Kev, Jamal and Ryan used to run together in the winning school relay team. Now they are running just to stand still on the huge housing estate where they live. Newly released from Feltham, hard-man Kev is trying to go straight, but its difficult when you find your friend has taken your place as leader of the pack. Everyone is toughing it out, including Kev's schoolgirl kid sister, Tash, whose pint-sized swagger has some - but not all of them-fooled at school.
Written by Roy Williams, whose Sing Yer Hearts Out for the Lads was such a big hit at the National, this show ploughs the familiar furrow of the urban young in a crisis of identity, caught between the rock of no hope and no choices and the hard place of gangland culture. But it does so in Williams' customary winning way, with the lightest and warmest of touches.

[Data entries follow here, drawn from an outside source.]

A fitted model's guesses (not simulated directly)

[ML-r2SCAN] orthorhombic Ni14VB(0 1 1) [Pmmm]: r²SCAN adsorption energy of NH2 = -1.04 eV
[an ML model of the study of adsorption in HSE06 (starting from r²SCAN's structures)] monoclinic Zn3Ag8Y2Ba(1 1 2) [C2/m]: fluorine adsorption energy calculated with the HSE06 hybrid functional = -2.10 eV
[ML-RPBE] tetragonal Pt4Fe5(1 1 0) [I4/mmm]: nitrogen adsorption energy calculated with the RPBE functional = 0.06 eV
[an ML model of the study of adsorption in HSE06+D4 (starting from r²SCAN's structures)] tetragonal Au3CuSr2Ge4(0 0 1) [P-4m2]: HSE06-D4 Ead of H = -0.24 eV
[ML-r2SCAN] monoclinic Ag2C6H3O4SeBr·H2O(0 1 0) [P2_1/c]: oxygen adsorption energy calculated with the r²SCAN functional = 2.60 eV
[ML-RPBE] trigonal BiIn2Au(01-11) [P-3m1]: hydrogen adsorption energy calculated with the RPBE functional = 0.45 eV
[ML-RPBE] tetragonal HfLuGe(0 0 1) [I4/mmm]: RPBE adsorption energy of OOH = 2.00 eV
[an ML model of the study of adsorption in HSE06 (starting from r²SCAN's structures)] tetragonal RhFeCa(0 0 1) [P4/nmm]: oxygen adsorption energy calculated with the HSE06 hybrid functional = -1.17 eV
[ML-RPBE] tetragonal SeMg4(1 0 3) [I4/mmm]: RPBE adsorption energy of OH = -1.55 eV
[ML-RPBE] SrCu2ThS4 [C2/m], (001) surface: oxygen adsorption energy calculated with the RPBE functional = 1.40 eV
[ML-RPBE] cubic AuGe32Si31(1 1 0) [P-43m]: RPBE adsorption energy of OH = -0.95 eV
[ML-RPBE] hexagonal PbCuEr(11-21) [P-62m]: hydrogen adsorption energy calculated with the RPBE functional = -0.72 eV
[ML-RPBE] HfSc3Sn4Ir24 [Fm-3m], (110) surface: nitrogen adsorption energy calculated with the RPBE functional = -0.86 eV
[an ML model of the study of adsorption in HSE06 (starting from r²SCAN's structures)] orthorhombic Hf4SiN2H(0 1 0) [Cmcm]: E_ads of H2O (HSE06) = -0.78 eV
[ML-r2SCAN] tetragonal Ga9Hf2Mg(0 0 1) [P4/mmm]: r²SCAN adsorption energy of H2O = -0.78 eV
[an ML model of the study of adsorption in HSE06+D4 (starting from r²SCAN's structures)] cubic Pd3Sr(1 1 1) [Pm-3m]: HSE06-D4 Ead of H = -1.00 eV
Output of a DFT surrogate for materials that may not exist (not simulated directly).

With ML-r²SCAN, we obtain for amorphous Ni82Y18 oxide (remark: a learned potential made the glass) an εs of 14.1.

Calculations on amorphous 50.5Ta2O5–40B2O3–9.5TiO2 (mol%) with ML-r²SCAN (remark: a learned potential made the glass) yield an εs of 12.1.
Surrogate-model predictions for real and hypothetical materials (not simulated directly):

According to ML-r2SCAN meta-GGA, amorphous 83SiO2–8.8Al2O3–8.2Ta2O5 (mol%) (remark: a learned potential made the glass) has an energy of formation per atom of -2.93 eV/atom.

As ever, Williams succeeds in making every one of his characters glow with life - even the most minor are complex, interesting and vulnerable. He so empathises with them that you can't help empathising with them too. You want them to be alright even as you know they are galloping towards disaster.
It is not all sweetness and light - although it is full of delightful moments before the darkness takes over. Too much of the writing is overly televisual and doesn't really stake a claim for its place in the theatre, and there is a structural choppiness about the evening. But it is an unpretentiously likeable show with real heart and a wide appeal, and the cast convey the stroppiness and confusion of the young at the same time as being as sweet and tender.